*** Excerpted passage ***

Date: 02 November 2023

3 minute read

02 November 2023

If you are covering the Bank of England’s latest interest rate decision and the impact it will have on personal finance, please see the following comment from Chris Flower, chartered financial planner at Quilter:

Mortgages and property market:

“For current and prospective homeowners, a further hold on interest rates will offer somewhat of a mixed bag. Those on variable rate mortgages will not see an immediate increase in their monthly payments, and the stability will provide further reprieve for borrowers – particularly those who may have been concerned about rising costs. Data from the Bank of England earlier this week showed that transaction levels are currently so low that mortgage repayments outweighed the value of new mortgage debt taken out. The housing market is currently in a deep freeze and while a hold in rates is certainly not bad news, it’s probably not going to thaw it out any time soon.

“However, if rate stability helps people begin to feel more financially secure, then house prices may drop less quickly than first feared, as more competition helps to prop up prices.

“For those looking to remortgage or take out a new mortgage, lenders appear to be remaining very strict with their criteria. Though fixed rates have lowered slightly, new borrowers or those looking to switch may not yet see significant reductions, but things are beginning to move in the right direction. After all, lenders are commercial entities which compete for custom, so we may see price wars which could help to push rates down further in the coming months.”

Savings:

“The higher interest rates we’ve grown accustomed to have helped grow people’s cash savings, but a further hold in rates while inflation remains elevated will see the value of these savings eroded rapidly in real terms. CPI inflation sits at 6.7%, and if your bank is only paying a savings interest rate of 5.25% in line with the BoE’s base rate then you will be making a significant real terms loss of 1.45%. This can make it considerably more difficult to reach your financial goals.

“To boost savings, people may need to consider saving more or investing their money across different assets to seek out a higher return. The stock market has had a difficult period, but historically investing has provided inflation-beating returns over the longer term.”

***

Description of the task.
Decide whether each statement below agrees with the comment on the interest rate decision, and answer yes or no, quoting the words of the comment that settle it. 1. Borrowers on variable rate mortgages will not see an immediate rise in their monthly payments. 2. Lenders are relaxing their criteria for new mortgages and remortgages. 3. CPI inflation stands at 5.25%.

*** Available data ***

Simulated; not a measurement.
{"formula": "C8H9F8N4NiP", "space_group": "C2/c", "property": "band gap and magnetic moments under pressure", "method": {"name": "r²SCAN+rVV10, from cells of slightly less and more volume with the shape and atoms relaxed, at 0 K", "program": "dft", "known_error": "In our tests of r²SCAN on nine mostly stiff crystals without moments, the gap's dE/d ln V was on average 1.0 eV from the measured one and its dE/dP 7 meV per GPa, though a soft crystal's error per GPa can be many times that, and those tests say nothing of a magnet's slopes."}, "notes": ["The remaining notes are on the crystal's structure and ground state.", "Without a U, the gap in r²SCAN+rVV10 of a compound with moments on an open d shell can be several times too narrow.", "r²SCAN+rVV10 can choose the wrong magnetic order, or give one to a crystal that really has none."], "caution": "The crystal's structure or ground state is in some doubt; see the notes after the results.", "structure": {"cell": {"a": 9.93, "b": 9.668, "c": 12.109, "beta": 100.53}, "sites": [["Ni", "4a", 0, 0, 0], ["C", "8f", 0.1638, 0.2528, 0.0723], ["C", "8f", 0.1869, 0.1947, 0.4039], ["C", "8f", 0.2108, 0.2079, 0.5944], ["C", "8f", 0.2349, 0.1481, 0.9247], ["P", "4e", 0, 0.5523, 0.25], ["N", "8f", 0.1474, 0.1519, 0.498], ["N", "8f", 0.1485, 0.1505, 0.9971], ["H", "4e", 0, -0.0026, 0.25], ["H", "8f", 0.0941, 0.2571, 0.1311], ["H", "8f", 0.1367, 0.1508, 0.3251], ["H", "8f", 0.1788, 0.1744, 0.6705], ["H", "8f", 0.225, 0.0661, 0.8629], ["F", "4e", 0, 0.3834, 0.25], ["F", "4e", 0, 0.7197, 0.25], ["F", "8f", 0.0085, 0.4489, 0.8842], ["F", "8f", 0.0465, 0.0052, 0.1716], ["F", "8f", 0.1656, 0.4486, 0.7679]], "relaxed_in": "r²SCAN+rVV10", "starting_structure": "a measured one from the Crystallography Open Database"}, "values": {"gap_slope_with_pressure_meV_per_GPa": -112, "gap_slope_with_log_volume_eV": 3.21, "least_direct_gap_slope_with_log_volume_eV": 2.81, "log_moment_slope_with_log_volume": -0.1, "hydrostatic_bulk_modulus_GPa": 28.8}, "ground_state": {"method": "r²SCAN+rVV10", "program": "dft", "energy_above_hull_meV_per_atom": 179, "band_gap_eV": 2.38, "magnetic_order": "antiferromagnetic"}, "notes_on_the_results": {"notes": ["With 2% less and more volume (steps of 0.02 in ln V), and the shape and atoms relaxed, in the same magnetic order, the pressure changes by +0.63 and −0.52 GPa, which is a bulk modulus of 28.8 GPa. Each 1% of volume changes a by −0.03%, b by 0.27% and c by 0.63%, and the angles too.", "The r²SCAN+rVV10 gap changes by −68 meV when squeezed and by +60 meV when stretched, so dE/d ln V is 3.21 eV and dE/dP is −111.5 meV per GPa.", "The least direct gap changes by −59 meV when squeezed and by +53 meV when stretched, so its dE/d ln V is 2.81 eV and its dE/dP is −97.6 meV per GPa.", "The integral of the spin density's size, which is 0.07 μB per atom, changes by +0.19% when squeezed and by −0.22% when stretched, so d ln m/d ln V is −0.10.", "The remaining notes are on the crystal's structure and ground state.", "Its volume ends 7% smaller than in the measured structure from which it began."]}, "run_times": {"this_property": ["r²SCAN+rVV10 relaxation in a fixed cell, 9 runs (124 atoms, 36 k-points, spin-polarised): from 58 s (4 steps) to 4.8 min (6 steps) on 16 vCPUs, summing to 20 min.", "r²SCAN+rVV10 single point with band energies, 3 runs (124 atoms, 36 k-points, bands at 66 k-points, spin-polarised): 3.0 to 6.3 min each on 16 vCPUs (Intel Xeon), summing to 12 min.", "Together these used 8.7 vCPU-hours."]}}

***

Answer.
1. Yes: "Those on variable rate mortgages will not see an immediate increase in their monthly payments"
2. No: "lenders appear to be remaining very strict with their criteria"
3. No: "CPI inflation sits at 6.7%"